Google Chrome 23 is out in the stable channel, it should be coming down the pipes via the automated update system, if it's not already there. The latest major update comes with several new features, though nothing to write home about.
Windows users get hardware accelerated video decoding, which means less power use and better performance especially on underpowered machines.
Everyone else also gets to enjoy the new per-website permissions and quick controls, which should make it a lot easier to both check the permissions of any site and change them.
Under the hood, Chrome 23 also comes with another major component of WebRTC, PeerConnection, but it's not enabled by default so Google isn't advertising it.
"We recently enabled GPU-accelerated video decoding for Chrome on Windows. Dedicated graphics chips draw far less power than a computer's CPU, so using GPU-accelerated video decoding while watching videos can increase battery life significantly," Google said.
"In our tests, the battery lasted 25% longer when GPU-accelerated video decoding was enabled," it added.
While battery performance is great, the other benefit is that the CPU will be left to do other things. While there aren't that many CPUs that can't handle HD video on the market, it's still a problem in some cases.
"You’ll also find it much easier to view and control any website’s permissions for capabilities such as geolocation, pop-ups, and camera/microphone access. This saves you from having to dig through settings pages to find these permissions," Google explained.

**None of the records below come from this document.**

Simulation summary

Compound, Symmetry, Case, Theory, Harmonic wavenumber ν̃ [cm^-1], Harmonic vibrational frequency of the deuterated defect (H → D) [cm^-1]
molybdenite (MoS2), No. 194, "complex of interstitial H and a Cl-on-S substitution, 2H polytype, at the measured lattice, charge 0, Cs symmetry, local vibrational mode: the highest of 5, mainly a stretch of Mo-H", DFT-r2SCAN, 2134, 1516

Computed values

zinc at the (11$\bar{2}$2)[1$\bar{1}$00] symmetric tilt grain boundary in hcp ruthenium, Γ = 1/0.95 atoms/nm²
functional: r²SCAN
remark: not checked against measurements; the host has moments that may be an artifact
ΔE$_{seg}$,FS from substitutional bulk Ru, minimum-energy site on either fracture surface, negative if bound: -1.59 eV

With r2SCAN+rVV10, we obtain for a Nd<sub>3</sub>TaO<sub>7</sub>(101) slab (No. 63) (remark: may be polar) a surface energy of 1.5 J/m².
With r2SCAN+rVV10, we obtain for the (100) surface of Ba3Sn2 (P43212) a surface energy of 0.7 J/m².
crystal; space group; observed; method; result
Pb3GeTe4; P4/mmm; -; DFT-HSE06; calculated least direct gap 0.91 eV
Ba3TaP3O; Pnma; -; DFT-HSE06; calculated least direct gap 1.78 eV
ZnBeGe2N4; Pc; -; DFT-HSE06; calculated least direct gap 3.99 eV
hübnerite (MnWO4); -; -; DFT-HSE06; "calculated least direct gap 3.23 eV; calculated band gap with spin-orbit coupling 3.12 eV"
ordered Mg0.8Zn0.2Se; R3m; -; HSEsol; "calculated least direct gap 2.95 eV; calculated band gap with spin-orbit coupling 2.81 eV; density 3.68 g/cm³; energy above competing phases 34 meV/atom"
Ca3N2; Ia-3; band gap 1.55 eV (α, anti-bixbyite); DFT-HSE06; calculated least direct gap 2.09 eV
Zn3Mn9O16; P-4m2; -; DFT-HSE06; calculated least direct gap 2.78 eV
2H-CuAlO2; P63/mmc; -; DFT-HSE06; calculated least direct gap 3.94 eV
{"formula": "rhombohedral Bi2Se3", "xc": "LDA", "volume [Å³ per atom]": 27.9, "measured": "volume 28.38 Å³/atom (diffraction)"}
{"formula": "Hf2ZrCN2", "sg": "P-3m1, no. 164", "xc": "PET-OMat-S (machine-learned potential)", "volume [Å³ per atom]": 12.1}
{"formula": "HfSiO4", "sg": "C2, no. 5", "xc": "PET-OMat-S (machine-learned potential)", "volume [Å³ per atom]": 19.7, "measured": "HfSiO4 (I41/amd): volume 10.73 Å³/atom (diffraction)"}
{"formula": "FeCoSeTe", "sg": "Pmm2", "xc": "rev-vdW-DF2", "volume [Å³ per atom]": 19.6}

Simulation summary

| Formula | Symmetry | System | Theory | Remark | Result |
|---|---|---|---|---|---|
| MgO | Fm-3m | P on O's site | DD-RSH-CAM | the host's gap may be too wide; this method missed its lab check | transition level above valence band (+3/0) 3.59 eV; transition level below conduction band (+3/0) 4.94 eV; transition level above valence band (0/-1) 4.41 eV; transition level below conduction band (0/-1) 4.12 eV |
| rhombohedral elemental phosphorus | - | r2SCAN lattice parameters and atomic positions | PBEsol + Boltzmann transport with a constant mean free path | not checked against measurements; without dispersion, so weakly bound layers or chains may lie too far apart | transverse orbital magnetoresistance Δρ/ρ (averaged over three axes, with field times mean free path at 100 T nm) 4.8 %; transverse orbital magnetoresistance Δρ/ρ (averaged over three axes, with field times mean free path at 1000 T nm) 130 %; longitudinal orbital magnetoresistance Δρ/ρ (averaged over three axes, with field times mean free path at 100 T nm) 2.3 %; longitudinal orbital magnetoresistance Δρ/ρ (averaged over three axes, with field times mean free path at 1000 T nm) 40 % |
| amorphous In-Ga-Zn oxide (In:Ga:Zn = 2:1:1) | - | O atom (neighbours Ga at 1.88 Å (which has 4 O), Ga at 2.02 Å (5 O), In at 2.15 Å (6 O), In at 2.40 Å (6 O); 2.6 Å from the defect) at an O vacancy (charge +2; the missing O was bonded to 2 Ga and 1 Zn; nearest metals Zn at 2.0 Å, Ga at 2.2 Å, Ga at 2.3 Å, Ga at 2.5 Å and Ga at 3.3 Å) | LAK with a full core hole on r²SCAN geometries | such values missed their lab check; a learned potential made the glass | shift of the onset of the O K-edge absorption (relative to the same atom without the defect) -0.37 eV; shift of the centroid of the O K-edge absorption (relative to the same atom without the defect) -0.40 eV |
| amorphous In-Ga-Zn oxide (In:Ga:Zn = 2:2:1) | - | Ga atom (bonded to 4 O at 1.83 to 1.86 Å) (the highest in coupling of 3 such), defect-free, quenched sample 8 | HSE06 on r²SCAN geometries | such values missed their lab check; a learned potential made the glass | quadrupole coupling C_Q of ⁷¹Ga 12.1 MHz |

All you have to do is click on the favicon next to the URL of the site and a pop-up menu with all the permissions will be displayed.

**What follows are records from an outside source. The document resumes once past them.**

amorphous HfO<sub>2</sub> surface bearing 6.7 OH groups per nm², MoCl5 adsorbed on a full inhibitor layer of acetylacetone (enol) (bound by Hacac + OH* → C5H7O2* + H2O; 3.3 per nm²), less one molecule per cell,, 1.19 nm² periodic slab model
functional: rev-vdW-DF2//r²SCAN+rVV10
remark: not checked against measurements; one patch of a glass that a learned potential made
molecular E<sub>ads</sub>, negative for exothermic adsorption: -0.71 eV

a-InGaZnO<sub>4</sub> (cooling rate 270 K/ps), In atom (bonded to 6 O; 2.92 Å from the defect) at interstitial H (charge -1; as a hydroxyl; nearest metals Zn at 2.6 Å, In at 2.7 Å, In at 2.7 Å, In at 2.7 Å and In at 2.9 Å)
functional: r²SCAN
remark: such values missed their lab check, which had only other elements; a learned potential made the glass; it may ionize in a larger cell; metals trap two of the electrons, and in HSE06 such forms are almost never as stable as charge +1; the sign means little, as η is near 1
¹¹⁵In nuclear quadrupole coupling constant (C_Q): 277 MHz
EFG asymmetry parameter η: 0.92

pair of neutral Be and Sb atoms in vacuum, state: lowest found, energy reference: free atoms
functional: scalar-relativistic r²SCAN
remark: not checked against measurements
E<sub>int</sub> at R = 0.4 Å: 832.6 eV
E<sub>int</sub> at R = 0.45 Å: 619.2 eV
E<sub>int</sub> at R = 0.5 Å: 472.1 eV
E<sub>int</sub> at R = 0.6 Å: 280.1 eV
E<sub>int</sub> at R = 0.7 Å: 168.5 eV
E<sub>int</sub> at R = 0.8 Å: 104.1 eV

Si(100)-2×1:H, with a single H on every dimer atom, reaction Si-H* + SnCl4 → Si-Cl* + SnHCl3, lateral cell area 1.18 nm², under 10 Pa of gas
functional: transition-state theory on HSE06-D3(BJ)//r²SCAN+rVV10
remark: r2SCAN+rVV10 missed its lab check on sticking probabilities
base-10 logarithm of the per-site net rate in s⁻¹ at 150 °C, assuming no competing reactions: -6.0
base-10 logarithm of the per-site net rate in s⁻¹ at 250 °C, assuming no competing reactions: -4.8
base-10 logarithm of the per-site net rate in s⁻¹ at 350 °C, assuming no competing reactions: -4.0
base-10 logarithm of the per-site net rate in s⁻¹ at 450 °C, assuming no competing reactions: -3.4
Computed values

## As4 B1 Ga4 Sb1 (space group R3m), neutral vacant boron site (Va(B)), pure-element reservoirs, 40-atom supercell
r2SCAN+D3(BJ) results
E_form: 0.22 eV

DFT results

Calculations on the barium calcium magnesium nitride Ba<sub>2</sub>CaMgN<sub>8</sub> (space group C2, #5) with PET-OMat-S (machine-learned potential) yield a maximum zone-centre vibrational frequency of the computational cell of 1565 cm⁻¹.

Calculations on the barium copper palladium oxide BaCu<sub>2</sub>PdO<sub>4</sub> (space group Ama2, #40) with MACE-MPA-0 (machine-learned potential) yield a maximum zone-centre vibrational frequency of the computational cell of 499.7 cm⁻¹.

With BEEF-vdW, we obtain for LaYSi2O7 (space group C2) a maximum zone-centre vibrational frequency of the computational cell of 969.9 cm⁻¹.

With SG4, we obtain for KNa2GaH6 (space group Fm-3m) a maximum zone-centre vibrational frequency of the computational cell of 1608 cm⁻¹.

Calculations on MnRe<sub>3</sub>Au<sub>4</sub>Ga<sub>8</sub> intermetallic (space group Fmm2, #42) with MACE-MPA-0 (machine-learned potential) yield a maximum zone-centre vibrational frequency of the computational cell of 216.8 cm⁻¹ and a mixing enthalpy with respect to Pmma MnAuGa<sub>2</sub> and Pmma ReAuGa<sub>2</sub> of -5.686 meV atom⁻¹.

With PBEsol, we obtain for YRhZnCd3 (space group R3m) a maximum zone-centre vibrational frequency of the computational cell of 280.1 cm⁻¹ and a mixing enthalpy with respect to F-43m YRhZn<sub>4</sub> and F-43m YRhCd<sub>4</sub> of 27.57 meV atom⁻¹.

With MACE-MPA-0 (machine-learned potential), we obtain for BaPbCa<sub>2</sub>SbBiS (space group I4mm, #107) a maximum zone-centre vibrational frequency of the computational cell of 321.2 cm⁻¹.

With MACE-MPA-0 (machine-learned potential), we obtain for the magnesium nickel telluride Mg<sub>2</sub>NiTe<sub>3</sub> (space group P6<sub>3</sub>22, #182) (remark: not the ground state) a maximum zone-centre vibrational frequency of the computational cell of 252.6 cm⁻¹.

It's a great way of customizing permissions on a per-site basis, you can set the HTML5 Fullscreen option to be allowed by default for YouTube but not for other sites, you can enable pop-ups for the sites that need them and leave them blocked for all the rest, and so on.
Finally, Chrome 23 also comes with the Do Not Track option. While Do Not Track doesn't do anything for now and the future of the proposed standard is uncertain, thanks to Microsoft, having Google finally on board is a big move.